(TASK STATEMENT):
Decide whether each of these statements agrees with the text about Bryher and H.D. For each one, answer yes or no and quote the deciding words of the text exactly.
1. The travelers reached New York on H.D.'s birthday.
2. Bryher's father encouraged her to write openly about his business empire.
3. Bryher paid for the volume of Marianne Moore's poetry.

--- TEXT BLOCK Enclosed Below ---

‘But how are you not free?’ She knew that would be the astonished answer. ‘What have you ever been forbidden to do?’
‘It’s the thousand things too unimportant to mention. But that make a barrier… Not cutting my hair short… I want to write. I have never been my real self to you. I have been silent about the things I care about. Because I knew you hated me to be rough and independent.
She could not say this. Could not hurt people’s feelings. Things had gone on too long.
But how to partner H.D. was also a problem for Bryher. Her commitment was total, she thought H.D. a genius, but finding a context was not going to be easy. To H.D., on some level other people were like trees blowing in the wind. And Bryher had her own bouts of confusion and temper loss. H.D. observed her distress but was not a person to protect or console. In later life, Bryher reflected that she did not understand her own motivation until she had undergone years of psychoanalysis with Hanns Sachs, a colleague of Freud’s.
Bryher, H.D., Perdita and a nurse set off for America in late August 1920 on the SS Adriatic, the fastest ocean liner and the first to have an indoor swimming pool. Bryher was in search of a brave new world where she could be who she was, but there was a kind of unreality in their journeying – as if at heart they could never be a family or find a destination. There was little sense of parenting Perdita, of enjoying her personality or little ways. The plan was to meet with editors and publishers in New York, then visit H.D.’s mother in Orange city in California and leave Perdita with her until they found somewhere peaceful to settle in the Californian countryside, a house where they could live and work.
They arrived in New York on 10 September 1920, H.D.’s thirty-fourth birthday. Amy Lowell and her partner, the actress Ada Dwyer Russell, met them, took them to the Belmont hotel and drove them around the city. H.D. met with friends and peers: Marianne Moore, the editors of the literary magazines – Harriet Monroe from Poetry, Margaret Anderson from The Little Review.
Bryher’s book Development had been published earlier that year in New York. In it, she declared her gender disorientation:
Her one regret was that she was a girl. Never having played with any boys she imagined them wonderful creatures, welded of her favourite heroes and her own fancy, ever seeking adventures, and of course, wiser than any grown-up people. She tried to forget, to escape any reference to being a girl, her knowledge of them being confined to one book read by accident, an impression they liked clothes and were afraid of getting dirty. She was sure if she hoped enough she would turn into a boy.
Amy Lowell wrote a preface. The book received good reviews and sold well. Bryher’s father warned her not to draw attention to the Ellerman name and forbade her to make any revelations about him, his family life or business empire. He insisted that on return to England she should live again at South Audley Street.
In New York, H.D. and Bryher assembled and published a collection of Marianne Moore’s poetry. They called the volume Poems and Bryher financed it. She also made Marianne Moore the first beneficiary from the Bryher Foundation Fund, which she later set up to help hard-up artists. Marianne Moore’s parents had separated before she was born and she lived with her mother, who called her ‘he’ and ‘Uncle Fangs’. They were devoted to each other and slept in the same bed.
William Carlos Williams was a friend of H.D.’s from her college days in Philadelphia. She invited him to the hotel and he brought with him Robert McAlmon, a young impoverished writer. McAlmon was the eighth child of a Presbyterian minister in a small provincial mid-western town. His childhood was miserable; his father beat him and despised his homosexuality. He left home, enrolled at the University of Southern California, dropped out, made his way to Greenwich Village, mixed with writers and artists and lived hand to mouth. When Bryher met him, he was earning a dollar an hour as a life model at The Cooper Union for the Advancement of Science and Art.

--- End of Enclosed TEXT BLOCK ---
--- DATASET RECORDS Enclosed Below ---

DFT results

freestanding HfO2 membrane with (011) faces and 8 cation layers, derived from the polar oIII polymorph (Pca2_1), polarized along c, with OH⁻ and H⁺ bound to the positive and negative surfaces respectively, each at a coverage of 1 per 37 Å² / HSE06 on r²SCAN+rVV10 geometries (remark: not checked against measurements; rough, as the bare film leaves this phase) / ΔE per surface charge pair added by H2O uptake, vs. the bare slab (negative if favorable) -0.862 eV
Ta-doped Σ11(332)[1-10] symmetric tilt grain boundary in bcc Mo, 1.07 solute atoms/nm² / PBEsol (remark: the same calculation in r2SCAN missed its lab check) / impurity segregation energy at its preferred segregation site, relative to its preferred site in bulk molybdenum (negative if bound) -0.11 eV
Se + Sr system (two neutral atoms in free space), lowest-energy state found, classical scattering from the repulsive branch, as a function of c.m. collision energy / scalar-relativistic LDA (remark: not checked against measurements) / momentum transfer cross-section σmt at a collision energy of 100 eV 4.68 Å² / momentum transfer cross-section σmt at a collision energy of 300 eV 2.82 Å² / momentum transfer cross-section σmt at a collision energy of 1000 eV 1.48 Å² / momentum transfer cross-section σmt at a collision energy of 3000 eV 0.782 Å²
polar Pca2₁ ZrO2 with cation-site Sc and anion-site F fractions of 3.12% and 1.56% respectively, relaxed lattice parameters and positions (zero stress), one Zr31ScO63F SQS, no configurational averaging / r2SCAN (remark: not checked against measurements) / calculated band gap Eg (counting any defect levels) 4.40 eV
a-Ta2O5 with a surface OH coverage of 4.7 per nm², reaction O-H* + Ru(PhEt)(Et-chd) → O-Ru(Et-chd)(PhEt·H)* (Ru(PhEt)(Et-chd) = (1-ethyl-1,4-cyclohexadiene)(ethylbenzene)ruthenium), simulation cell cross-section 1.27 nm² / r²SCAN+rVV10 (remark: this method missed its lab check on barriers; a lower path may exist; one patch of a glass that a learned potential made; the slab has a lower form) / reaction barrier from the adsorbed state 1.16 eV / saddle-point energy relative to the isolated reactants -0.32 eV
splitting of adsorbed Al(CH3CH(CH2)CH3)3F into surface-bound Al(CH3CH(CH2)CH3)3 and one fluorine adatom on the aluminum-terminated (110) face of Al3Ti / harmonic transition-state theory on r²SCAN+rVV10//rev-vdW-DF2 (remark: the same calculation in rev-vdW-DF2 missed its lab check on barriers; only an estimate, as no saddle converged) / log10(k1/s⁻¹), forward step, T = 200 °C 3.6 / log10(k1/s⁻¹), forward step, T = 300 °C 5.3 / log10(k1/s⁻¹), forward step, T = 400 °C 6.5 / log10 of the backward rate constant in site⁻¹ s⁻¹ at 300 °C and unit coverages 10.5
surface reaction SiCl2F2* → SiCl2F* + F* on the Si-terminated MnP-type RhSi(011) surface (axes b < a < c) / harmonic transition-state theory on rev-vdW-DF2 (remark: this method missed its lab check on barriers; further bonds break past the saddle) / log10(k1/s⁻¹), forward step, T = 200 °C 3.7 / log10(k1/s⁻¹), forward step, T = 300 °C 5.2 / log10(k1/s⁻¹), forward step, T = 400 °C 6.2 / log10 of the backward rate constant in site⁻¹ s⁻¹ at 300 °C and unit coverages -4.1 / log10 of the probability of reaction per surface impingement from the gas at 300 °C -8.0
HCl adsorbed on a fluorinated α-Al2O3(1-102) surface bearing 8.2 terminal F/nm² and 8.2 bridging F/nm², molecular adsorption, coverage 0.82 nm⁻² / HSE06-D3//r²SCAN+rVV10 (remark: not checked against measurements; the surface is metastable, as it has a lower form) / adsorption energy (negative if bound) -0.22 eV
Ir(111), with a quarter layer of O in fcc hollows (2×2), surface Ir atom (bonded to 9 Ir, and to C of the adsorbate; 1.1 Å below the adsorbate-free surface's top heavy atom) beside intact adsorbed hexafluorobutadiene, coverage 0.98 per nm² / RPBE ΔSCF on r²SCAN+rVV10 geometries (remark: its lab check passed, but had no case like this; at best metastable, as a reacted form is lower; a bond of the surface opens) / Ir 4f7/2 core-electron binding energy (CEBE) from EF on a scale anchored to one measured line 60.44 eV / Ir 4f7/2 CLS relative to the substrate component -0.37 eV
P42/nmc tetragonal ZrO2, Zn on 9.38% of cation sites, compensating O vacancies on 4.69% of O sites, relaxed lattice parameters and positions (zero stress), one Zr29Zn3O61 SQS, no configurational averaging / r²SCAN+rVV10 (remark: not checked against measurements; the tetragonal cell is distorted, and is tetragonal only on average) / smallest pseudocubic lattice constant 5.097 Å / intermediate pseudo-cubic cell parameter 5.115 Å / max(apc, bpc, cpc) 5.135 Å
phosphosilicate glass (PSG) with P:Si = 1:8 (Si32P4O74 model), reaction Si-O + HBr → Si-Br + H-O of one molecule with one Si-O bond, attack on Si bonded to 4 O, cleaving one 1.63 Å bond to O that bridges 2 Si at 137°, site chosen for low product energy / PBE0-D3(BJ) on r²SCAN+rVV10 geometries (remark: not checked against measurements; the glass is a bond-switching model) / reactant complex energy with respect to the isolated molecule and the empty glass -0.47 eV
amorphous In-Zn oxide (In:Zn = 2:1), O atom (bonded to 2 In and 1 Zn; to 3 In and 1 Zn without the defect; 3.06 Å from the defect) at interstitial H (charge -1; as a hydroxyl; nearest metals Zn at 2.5 Å, Zn at 2.6 Å, In at 2.6 Å, In at 2.6 Å and In at 2.8 Å) / r2SCAN (remark: not checked against measurements; a learned potential made the glass; it may ionize in a larger cell; metals trap two of the electrons, and in HSE06 such forms are almost never as stable as charge +1; includes a lasting rearrangement of the glass; without the cell's charged background, about 0.2 eV higher per unit of positive charge; with the core hole its sign may differ) / ΔEB(O 1s, initial state) with respect to the pristine-film O average -0.03 eV / defect-induced initial-state shift in the O 1s binding energy of the same atom -0.75 eV
α-cristobalite SiO2(101) with 4.9 single silanols per nm², reaction O-SiH3* + NH3 → O-SiH2(NH2)* + H2 (co-reactant's ligand exchange; following O-H* + SiH3(NiPr2) → O-SiH3* + HNiPr2; the grafted Si is bonded to one O of the surface), 1.63 nm² cell / ωB97M-V//r²SCAN+rVV10 (remark: not checked against measurements) / E_ads of the unreacted molecule (negative = bound) -0.65 eV / reaction energy ΔE, separated reactants → separated products -0.85 eV / reaction energy to the adsorbed product state, referenced to the separated reactants, before desorption -0.92 eV / E_des of the gaseous product 0.07 eV
gaseous InCl2(NC4H8), name: dichloro(pyrrolidino)indium / binary-encounter-Bethe (BEB) theory on Hartree-Fock orbitals with an ωB97M-V threshold (remark: not checked against measurements) / total EI cross section (10 eV) 0.251 Å² / total EI cross section (12 eV) 0.579 Å² / total EI cross section (15 eV) 2.60 Å² / total EI cross section (20 eV) 7.25 Å² / total EI cross section (30 eV) 13.9 Å² / total EI cross section (50 eV) 19.8 Å²
oxygen vacancy near the a-SiO2/a-InGaZnO4 interface, 5.9 Å into the amorphous SiO2 from interface 2, total charge 0, reaction: Si-Si + HF → Si-F + H-Si / r2SCAN (remark: one path at one site in one model; may include a change elsewhere in the stack; not checked against measurements) / TS energy referenced to the separated reactants, neutral site and gas-phase HF 1.28 eV / EFS relative to neutral site + HF(g) -0.78 eV
reaction Mo((CH3)3CN)2(N(CH3)2)2(g) + Si2H6(g) → MoSi2(s) + 2 CH3C(CH2)CH3(g) + 2 CH3NCH2(g) + 5 H2(g) + N2(g) / optB88-vdW//rev-vdW-DF2 (remark: this method missed its lab check, putting depositions too far uphill) / ΔE_elec of reaction 2.55 eV / reaction free energy ΔG(T = 200 °C, pi = 1 bar for each gas) -3.40 eV / reaction free energy ΔG(T = 300 °C, pi = 1 bar for each gas) -4.45 eV / reaction free energy ΔG(T = 400 °C, pi = 1 bar for each gas) -5.52 eV
O/TiN(111) (1 ML in bulk-continuation N sites, 1/3 of the O present as OH), N atom (in a molecule with no bond to the surface; bonded to H and 3 C; donating an H bond to O) of intact adsorbed NMe3, 1.08 nm⁻² coverage / r²SCAN ΔSCF on r²SCAN+rVV10 geometries (remark: not checked against measurements; an idealized termination) / initial-state part of the N 1s shift (relative to N bonded to 3 C in gaseous NMe3, after adding the adsorbate-free surface's work function) 3.06 eV
low-density a-InGaZnO4 (5.53 g/cm³) with interstitial O, at a site where it rests at charge 0 as a peroxide ion, with O bonded to Zn at 1.89 Å, In at 2.10 Å, and O bonded to Ga at 1.88 Å, Zn at 2.13 Å / HSE06 (remark: a learned potential made the glass; not checked against measurements, and a related check on crystals missed; a single hole may be bound too weakly; one site in one model; includes a lasting rearrangement of the glass) / U_eff -0.73 eV
a-InGaZnO (In:Ga:Zn = 3:2:1), Zn atom (neighbours O at 1.86, 1.93 and 1.95 Å; nearest metal Ga at 2.91 Å; 2.83 Å from the defect) at an O vacancy (charge +2; the missing O was bonded to 2 In and 1 Zn; nearest metals In at 2.3 Å, In at 2.6 Å, Zn at 2.8 Å, Ga at 2.9 Å and Ga at 3.4 Å) / r2SCAN (remark: such values missed their lab check; a learned potential made the glass) / ⁶⁷Zn NQCC (C_Q) 44.9 MHz / EFG asymmetry parameter η 0.46
aqueous conversion of [Ce(C5H7O2)(OH)(H2O)5]⁺ (dodecahedral, doublet, ligand bound by 2 carbonyl O) to [Ce(C5H7O2)(OH)(H2O)4]⁺ (pentagonal bipyramidal, doublet, ligand bound by 2 carbonyl O), balanced by liquid water; ligand, in any protonation state: acetylacetonate / LC-ωPBE-D3(BJ)/SMD//B3LYP-D4 with no outer waters (remark: not checked against measurements) / change in standard Gibbs free energy at 25 °C -8.9 kJ/mol
clean Ru(0001) surface, hexamethyldisilazane adsorbed, simulation cell cross-section 1.01 nm² / RPBE//r²SCAN+rVV10 (remark: not checked against measurements) / adsorption energy of the intact molecule, negative when bound 0.82 eV
substitutional C on the Si sublattice at the Σ5 (310)/[001] STGB in fluorite CoSi2, Γ = 1/0.89 atoms/nm² / PBEsol (remark: not checked against measurements) / ΔE_seg for the lowest-energy segregation site, bulk CoSi2 substitutional reference (negative = attractive) -1.83 eV
the gas-phase dissociative electron attachment e⁻ + CBr2I → CBrI⁻ + Br / CCSD(T)//ωB97X-D3(BJ) (remark: not checked against measurements) / thermochemical threshold at 0 K 0.23 eV
bare W(110), surface W atom (bonded to 10 W, and to Ga and C of the adsorbate; 0.1 Å above the adsorbate-free surface's top heavy atom) beside reacted GaEt3 (split into C4H10Ga (on W) and C2H5 (on W)), coverage 0.88 per nm² / RPBE ΔSCF on r²SCAN+rVV10 geometries (remark: its lab check passed, but had no case like this; other products may be lower) / W 4f7/2 core-electron binding energy (CEBE) from EF on a scale anchored to one measured line 31.34 eV / W 4f7/2 CLS relative to the substrate component -0.05 eV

Compound, Method, Remark, log10 k_des(200 °C) in s⁻¹, log10 k_des(300 °C) in s⁻¹, log10 k_des(400 °C) in s⁻¹
TiI₃ adsorbed on the Si-terminated C54 TiSi₂(111) surface, detailed balance with unit sticking on RPBE//rev-vdW-DF2, the same calculation in rev-vdW-DF2 missed its lab check on binding energies, 4.8, 7.0, 8.5
surface-bound AlH₂(CH₃) on aluminum-terminated RuAl(100), detailed balance with unit sticking on RPBE//rev-vdW-DF2, the same calculation in rev-vdW-DF2 missed its lab check on binding energies, -1.6, 1.8, 4.1
MoOF₃ adsorbate on Mo(110), detailed balance with unit sticking on optB88-vdW//rev-vdW-DF2, the same calculation in rev-vdW-DF2 missed its lab check on binding energies, -25.4, -17.6, -12.2
surface-bound SiCl₂ on silicon-terminated TaSi₂(101̄2), detailed balance with unit sticking on optB88-vdW//rev-vdW-DF2, the same calculation in rev-vdW-DF2 missed its lab check on binding energies, -3.4, 0.0, 2.4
First-principles data

MgBiO2Cl (P21/m) by DFT-HSE06 -> calculated VBM–CBM gap 4.76 eV
TiPb3O5 (P1) by DFT-HSE06 -> calculated VBM–CBM gap 3.53 eV
ZrLi2F6 (P-31m) by TASK -> calculated VBM–CBM gap 8.41 eV
cubic Ca3AsN by r2SCAN+rVV10 -> calculated VBM–CBM gap 1.04 eV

zincblende AlP in F-43m, cubic, Ti_{Al} defect, charge state +1
functional: HSE06
Ti–P distance to the 4 nearest P neighbors: 2.39 Å
force constant k of the Ti–P stretch (4 nearest P atoms): 8.1 eV/Å²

First-principles data

Task: estimate the HSE06@PBE result for LiZnP (space group F-43m) (+0.75% uniaxial strain along [110]).
Answer: calculated minimum vertical band gap 2.578 eV

Q: What does GGA-PBE give for Cs2NaScI6 (space group Fm-3m)?
A: The calculated minimum vertical band gap is 2.179 eV.
Experiment gives it an optical gap of 3.1 eV (powder, diffuse reflectance).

Computed values

ordered PbS0.25Se0.25Te0.5 (space group P2/m), under +5.4% shear between [100] and [010]
functional: LDA
strain energy per atom: 9.097 meV per atom
shear stress σs: 1.873 GPa

ordered W0.5Mo0.5N (space group P3m1), under biaxial strain of -1.5% in the (10-10) plane
functional: PBE
strain energy per atom: 7.380 meV per atom
mean in-plane stress σ∥ (positive = tensile): -6.007 GPa

RbZn4As3 (space group P4/mmm), biaxially strained by +1.5% in the (001) plane, cell otherwise fixed
functional: LDA
strain energy per atom: 2.938 meV per atom
mean in-plane stress σ∥ (positive = tensile): 1.642 GPa

low quartz (silicon dioxide), uniaxial strain ∥ [1-100]: +2%
functional: rigid-ion Morse (force field)
strain energy per atom: 1.184 meV per atom
uniaxial stress (tension positive): 1.502 GPa

ordered Sn0.5Si0.5O2 (space group Cmmm), under biaxial strain of +0.75% in the (001) plane
functional: rev-vdW-DF2
strain energy per atom: 1.356 meV per atom
mean in-plane stress σ∥ (positive = tensile): 2.787 GPa

CuGaPCl (space group I212121), -1.5% biaxial strain in the (001) plane, other dimensions held
functional: PET-OMAD-S (machine-learned potential)
strain energy per atom: 3.712 meV per atom
mean in-plane stress σ∥ (positive = tensile): -1.969 GPa

lithium orthogermanate (Li4GeO4) (space group P-1), under biaxial strain of -2% in the (001) plane
functional: PBEsol
strain energy per atom: 4.435 meV per atom
mean in-plane stress σ∥ (positive = tensile): -3.284 GPa

wurtzite AlP (space group P63mc), -1% biaxial strain in the (0001) plane
functional: PBEsol
strain energy per atom: 2.460 meV per atom
mean in-plane stress σ∥ (positive = tensile): -1.939 GPa

gallium(II) telluride (GaTe), nanosheet, +1.2% equibiaxial in-plane strain
functional: LDA
strain energy per atom: 2.297 meV per atom
average in-plane stress (tensile positive): 0.928 N/m

Mg3CdZn2O6 (space group Cm), uniaxial strain ∥ [010]: +3%
functional: MACE-MPA-0 (machine-learned potential)
strain energy per atom: 3.595 meV per atom
uniaxial stress (tension positive): 2.910 GPa

14H-carborundum, uniaxial strain ∥ [11-20]: +1.6%
functional: PET-MAD-S 1.6 (machine-learned potential)
strain energy per atom: 3.380 meV per atom
uniaxial stress (tension positive): 6.545 GPa

ordered Si0.5Ge0.5 (space group Cm), ε = +3% along [100], all other strain components zero
functional: LDA
strain energy per atom: 9.369 meV per atom
uniaxial stress (tension positive): 4.752 GPa

ScCu2InO4 (space group P2/m), ε = -4.5% along [100], all other strain components zero
functional: PBEsol
strain energy per atom: 16.73 meV per atom
uniaxial stress (tension positive): -8.834 GPa

Na2O (space group Fm-3m), +2.4% biaxial strain in the (110) plane
functional: PET-OMat-S (machine-learned potential)
strain energy per atom: 4.492 meV per atom
mean in-plane stress σ∥ (positive = tensile): 1.955 GPa

Ta2NbSbO10 (space group Pm), ε = +2% along [100], all other strain components zero
functional: PET-OMAD-S (machine-learned potential)
strain energy per atom: 6.606 meV per atom
uniaxial stress (tension positive): 6.811 GPa

RbAuC2N2 (space group R-3), +1.6% biaxial strain in the (0001) plane
functional: PET-OMat-S (machine-learned potential)
strain energy per atom: 0.321 meV per atom
mean in-plane stress σ∥ (positive = tensile): 0.123 GPa

ordered W0.5Mo0.5S2 (space group P-6m2), uniaxial strain ∥ [11-20]: -1.2%
functional: GFN1-xTB (tight binding)
strain energy per atom: 1.353 meV per atom
uniaxial stress (tension positive): -2.107 GPa

C15 Laves phase BaPd2, under biaxial strain of +2.4% in the (001) plane
functional: RPBE
strain energy per atom: 4.966 meV per atom
mean in-plane stress σ∥ (positive = tensile): 1.434 GPa

Si4Ge3C (space group P-43m), under biaxial strain of +3% in the (001) plane
functional: PBE
remark: doubtful: it includes the strain energy of another functional's geometry
strain energy per atom: -1.387 meV per atom

rock-salt NaBr (space group Fm-3m), +1.5% biaxial strain in the (001) plane
functional: PET-OMat-S (machine-learned potential)
strain energy per atom: 1.564 meV per atom
mean in-plane stress σ∥ (positive = tensile): 0.574 GPa

FePtPdNi (space group Cmmm), -0.75% biaxial strain in the (001) plane
functional: PET-OMat-S (machine-learned potential)
strain energy per atom: 1.508 meV per atom
mean in-plane stress σ∥ (positive = tensile): -2.348 GPa

Janus PtSSe, under biaxial strain of +1.6% in the (0001) plane
functional: PBE+D3(BJ)
strain energy per atom: 6.270 meV per atom
mean in-plane stress σ∥ (positive = tensile): 3.435 GPa

CoAgCu (space group P3m1), under biaxial strain of -4.5% in the (0001) plane
functional: MACE-MPA-0 (machine-learned potential)
strain energy per atom: 62.40 meV per atom
mean in-plane stress σ∥ (positive = tensile): -18.10 GPa

FeSi-type RuGe, biaxially strained by +3% in the (001) plane, cell otherwise fixed
functional: PET-OMat-S (machine-learned potential)
strain energy per atom: 27.64 meV per atom
mean in-plane stress σ∥ (positive = tensile): 9.331 GPa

r²SCAN+rVV10 gives CaCd2ZnTe4 [R3m, #160] (remark: doubtful: it includes the strain energy of another functional's geometry) a formation energy of -0.73 eV/atom.

r²SCAN+D3(BJ) gives rhombohedral arsenic telluride ((0001) in-plane biaxial strain of +1.6%) a calculated Eg^dir of 0.174 eV. When unstrained As2Te3 (C2/m) is measured, the band gap is 1.0 eV (298 K).

DFT-r2SCAN gives LaCu2InO4 [P-3m1, #164] a V/N of 16.0 Å³ per atom.

DFT-r2SCAN gives Ir2Si [Fm-3m, #225] (remark: without LO-TO splitting) a highest phonon wavenumber at q = 0 (without LO–TO splitting) of 388 1/cm.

DFT (r2SCAN) run on In4Al3AsSb6 in Cm, no. 8, neutral interstitial As, 42-atom cell, from the pure elements (remark: doubtful: it includes the strain energy of another functional's geometry) finished: ΔEf = 2.1 eV
DFT (PBEsol) run on La2NiCdSb4 in P-4m2, no. 115, neutral antisite Ni on the Cd sublattice, 32-atom cell, from the pure elements finished: ΔEf = -0.2 eV
r2SCAN+rVV10 run on MgLa2Ni3Sb4 in P-4m2, no. 115, neutral La monovacancy, 30-atom cell, from the pure elements finished: ΔEf = 3.6 eV
hybrid DFT (HSE06) run on Pt2PdAl in Fmmm, no. 69, neutral antisite Pd on the Pt sublattice (12-fold site), 32-atom cell, from the pure elements (remark: doubtful: it includes the strain energy of another functional's geometry) finished: ΔEf = 0.1 eV
DFT (r2SCAN) run on MgCd3SeTe3 in Pmm2, neutral Te vacancy (site 1 of 3), 32-atom cell, from the pure elements finished: ΔEf = 2.9 eV
DFT (PBEsol) run on La2BiO5 in C2, no. 5, neutral La monovacancy (site 3 of 4), 32-atom cell, from the pure elements (remark: doubtful: a reported test of magnetic order or of stability may not show what is said of it) finished: ΔEf = 11.5 eV
hybrid DFT (HSE06) run on Ba2TiRuO6 in P4/mmm, no. 123, neutral O monovacancy (next to 1 Ru and 1 Ti), 40-atom cell, from the pure elements (remark: doubtful: it includes the strain energy of another functional's geometry) finished: ΔEf = 3.3 eV
MACE-MPA-0 (machine-learned potential) run on Mg14CrGa in P-6m2, neutral Ga interstitial, 32-atom cell, from the pure elements finished: ΔEf = 0.9 eV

--- End of Enclosed DATASET RECORDS ---

(WRITTEN RESPONSE):
1. Yes: "They arrived in New York on 10 September 1920, H.D.’s thirty-fourth birthday."
2. No: "forbade her to make any revelations about him, his family life or business empire"
3. Yes: "They called the volume Poems and Bryher financed it."